Camp Wabun was founded in 1933 and is rooted heavily in tradition. In fact, campers today are traveling the same routes they did all those years ago. Their philosophy is this: “Wabun provides boys and girls with the opportunity to travel in uncomplicated ways in undisturbed wilderness territories. Campers develop confidence born of competence as they become proficient in canoe-tripping skills, enjoy a wonderful growth in maturity and responsibility, and have great fun with other campers and staff. The young adults who leave home in June return in August more mature, physically stronger, self-assured and with new friends and confidence that will serve them well through a lifetime of challenges.”
Six years ago, Sofia expressed interest in a summer camp experience. Her mother, Hope Kuniholm, offered a suggestion — Camp Wabun, the camp where she spent her summer in 1982. Having no real canoeing experience, but ready for an adventure, Sofia said she’d give it a try. At that time, the longest trip was just seven days. This summer, she traveled for six weeks straight.
There are no luxuries of homes on these trips. Campers are without cell phones and modern technologies. They chop wood, build fires and cook over open flames … then they paddle. And not just the leisurely paddling we see on Skaneateles Lake. There’s portaging, running whitewater, changing weather conditions and hours of physical labor. However, with this hard work comes a reward like no other. Not just the physical rewards, but leadership skills and self confidence that will be apparent for years to come.
“I think my mom kind of noticed just how busy I became and how often I would rely on technology,” said Sofia. “I think that may be a reason she wanted me to go to camp … I think it was a very unique experience.”
Sofia’s group visited three “First Nations” communities throughout the six-week journey, the first being the Neskantaga community along Attawapiskat Lake on day 15 of the trip. These short stays in the communities offer campers a chance to receive letters and care packages from home, rest up and learn about the community’s culture.
Sofia spoke about some of the challenges along the way. There was the time on day five that her group of six had to create a three-mile long portage due to the low water in the creek, the slight anxiety of not having an exact route, the “bush to portage,” which forces campers to create a trail from scratch and let’s not forget those waterfalls and polar bears. And while the group has GPS for re-routing purposes, marking campsites and emergencies, they rely on good-old-fashioned maps to lead their way.
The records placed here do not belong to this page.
DFT results

| Compound | Symmetry | System | Theory | Remark | Energy of formation [eV] |
|---|---|---|---|---|---|
| CoPtNi3Al3 | Pm | neutral C interstitial, 24-atom cell, from the pure elements | SevenNet-0 (machine-learned potential) | - | 1.62 |
| CaCu12 | C2/m | neutral Cu vacancy (V_Cu) (site 3 of 3), 26-site supercell, μ_Ca at the Ca-rich limit | PET-MAD-S 1.6 (machine-learned potential) | - | 1.01 |
| Ca3Mg4La | P4/mmm | neutral La-on-Mg antisite defect (La_Mg) (next to 4 Ca and 4 La), 32-site supercell, all Δμ = 0 relative to the elemental phases | DFT-PBEsol | - | 0.34 |
| ZrCl | - | neutral Cl-on-Zr antisite defect (Cl_Zr) in a sheet, 36-site supercell, μ_Zr at the Zr-rich limit | vdW-DF2 | doubtful: it includes the strain energy of another functional's geometry | 2.88 |
| Ca9Bi3N2 | P-3m1 | neutral N vacancy (V_N), 28-site supercell, all Δμ = 0 relative to the elemental phases | MACE-MPA-0 (machine-learned potential) | - | 3.49 |
| MnPdCu4 | F-43m | neutral Cu vacancy, 24-atom cell, from the pure elements | DFT-HSE06 | doubtful: it includes the strain energy of another functional's geometry | 0.49 |
| CdO | P63mc | neutral Cd vacancy (site 1 of 2), 32-atom cell, O-rich | DFT-r2SCAN | - | 3.24 |
| Ba6PtAu2Zn | R3 | neutral Au vacancy (next to 1 Zn), 30-atom cell, from the pure elements | DFT-r2SCAN | - | 1.51 |
| TiSnS3Se | - | neutral S vacancy (V_S) (site 2 of 3) in a sheet, 36-site supercell, all Δμ = 0 relative to the elemental phases | DFT-r2SCAN | - | 0.37 |
| Zr3Ge | P1 | neutral Zr interstitial, 32-atom cell, Zr-rich | DFT-HSE06 | doubtful: it includes the strain energy of another functional's geometry | 3.33 |
| TaNbInC | P-6m2 | neutral Ta-on-In antisite defect (Ta_In) (next to 6 In and 6 Ta), 32-site supercell, all Δμ = 0 relative to the elemental phases | DFT-PBEsol | - | 0.46 |
| Mg3Sc4Cu | P4/mmm | neutral Mg vacancy (12-fold site), 32-atom cell, from the pure elements | DFT-HSE06 | doubtful: it includes the strain energy of another functional's geometry | 1.82 |
| InGa6P5As2 | R3m | neutral Ga vacancy (V_Ga) (site 1 of 6), 42-site supercell, all Δμ = 0 relative to the elemental phases | PBEsol+D3 | doubtful: it includes the strain energy of another functional's geometry | 4.37 |
| W3Ge | Pm-3n | neutral W vacancy (V_W), 32-site supercell, μ_W at the W-rich limit | DFT-HSE06 | doubtful: it includes the strain energy of another functional's geometry | 1.27 |
| PbOsO3 | I41/amd | neutral Pb vacancy (V_Pb), 40-site supercell, all Δμ = 0 relative to the elemental phases | DFT-r2SCAN | - | 0.93 |
| Sc3SnCN | P-3m1 | neutral Sc-on-Sn antisite, 36-atom cell, from the pure elements | DFT-HSE06 | doubtful: it includes the strain energy of another functional's geometry | 1.27 |
| Sr3AuSn3 | P-1 | neutral Sn vacancy (V_Sn) (next to 2 Sn), 28-site supercell, all Δμ = 0 relative to the elemental phases | DFT-PBEsol | - | 1.85 |
| ZrSn3S7Se | P3m1 | neutral Sn vacancy (site 2 of 3), 36-atom cell, from the pure elements | PET-MAD-S 1.6+D3(BJ) (machine-learned potential) | - | 6.24 |
| HfIrRh2 | P4/mmm | neutral Hf vacancy (V_Hf), 32-site supercell, all Δμ = 0 relative to the elemental phases | DFT-HSE06 | doubtful: it includes the strain energy of another functional's geometry | 6.99 |
| Ge3Si3N8 | P-6 | neutral Si self-interstitial (Si_i), 28-site supercell, all Δμ = 0 relative to the elemental phases | DFT (LDA) | doubtful: it includes the strain energy of another functional's geometry | 1.95 |
| Ba2Ga3Sn | Pmm2 | neutral Sn-on-Ga antisite defect (Sn_Ga) (next to 2 Ga and 1 Sn), 24-site supercell, all Δμ = 0 relative to the elemental phases | PET-OMAD-S (machine-learned potential) | - | -0.19 |
| GeSi4O10 | F222 | neutral O vacancy (V_O) (site 1 of 3), 30-site supercell, all Δμ = 0 relative to the elemental phases | optB88-vdW | doubtful: it includes the strain energy of another functional's geometry | 3.99 |
| MnPd7 | Fm-3m | neutral Mn vacancy, 32-atom cell, Pd-rich | DFT-HSE06 | not the ground state; doubtful: it includes the strain energy of another functional's geometry | 0.26 |
| PdAu9Ag2 | P4/mmm | neutral Pd-on-Ag antisite defect (Pd_Ag), 24-site supercell, all Δμ = 0 relative to the elemental phases | DFT-r2SCAN | - | -0.18 |
| ScPdAuZn | F-43m | neutral Au-on-Pd antisite, 32-atom cell, from the pure elements | MACE-MPA-0 (machine-learned potential) | - | 0.34 |
| Mg2SiO4 | I-42d | neutral O vacancy (V_O), 56-site supercell, all Δμ = 0 relative to the elemental phases | vdW-DF2 | doubtful: it includes the strain energy of another functional's geometry | 6.36 |
| BaSn4Sb2 | R-3m | neutral Sn vacancy (V_Sn) (10-fold site), 28-site supercell, all Δμ = 0 relative to the elemental phases | optB86b-vdW | doubtful: it includes the strain energy of another functional's geometry | 0.09 |
| TaW3S7Se | Pm | neutral interstitial Cu atom (Cu_i), 24-site supercell, all Δμ = 0 relative to the elemental phases | PET-MAD-S 1.6 (machine-learned potential) | doubtful: it includes the strain energy of another functional's geometry | 0.21 |
| Nb4AlC2As | P-6m2 | neutral Al interstitial, 32-atom cell, from the pure elements | DFT (LDA) | doubtful: it includes the strain energy of another functional's geometry | 0.66 |
| GeSi13C2 | Cm | neutral interstitial O atom (O_i), 32-site supercell, all Δμ = 0 relative to the elemental phases | DFT-HSE06 | doubtful: it includes the strain energy of another functional's geometry | -3.08 |
| Pt3Pd13 | Amm2 | neutral Pd vacancy (site 1 of 7), 32-atom cell, Pd-rich | DFT-HSE06 | doubtful: it includes the strain energy of another functional's geometry | 1.33 |
| IrAl6Si2 | P31m | neutral Al vacancy (V_Al) (4-fold site), 27-site supercell, all Δμ = 0 relative to the elemental phases | DFT-PBEsol | - | 1.78 |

This creates challenges itself, because Sofia found that little creek that’s on the map, isn’t always there.
She’s grown much over these six summers. She no longer gets homesick and has forged lifelong friendships. This is her favorite part — having this experience with a group of girls, who otherwise wouldn’t necessarily be friends. This is their common bond — doing something that very few will ever experience.
When asked what lessons she’s learned, Sofia says, “Even if what you’re doing is hard, just keep working through it. You have to keep going — stopping will never help.”
This lesson translates to her school, work and social life. She also thinks it’s important to note that all of the people who run Camp Wabun are educators. They’ve served as teachers and administrators so they know kids and understand how valuable this experience is for young people.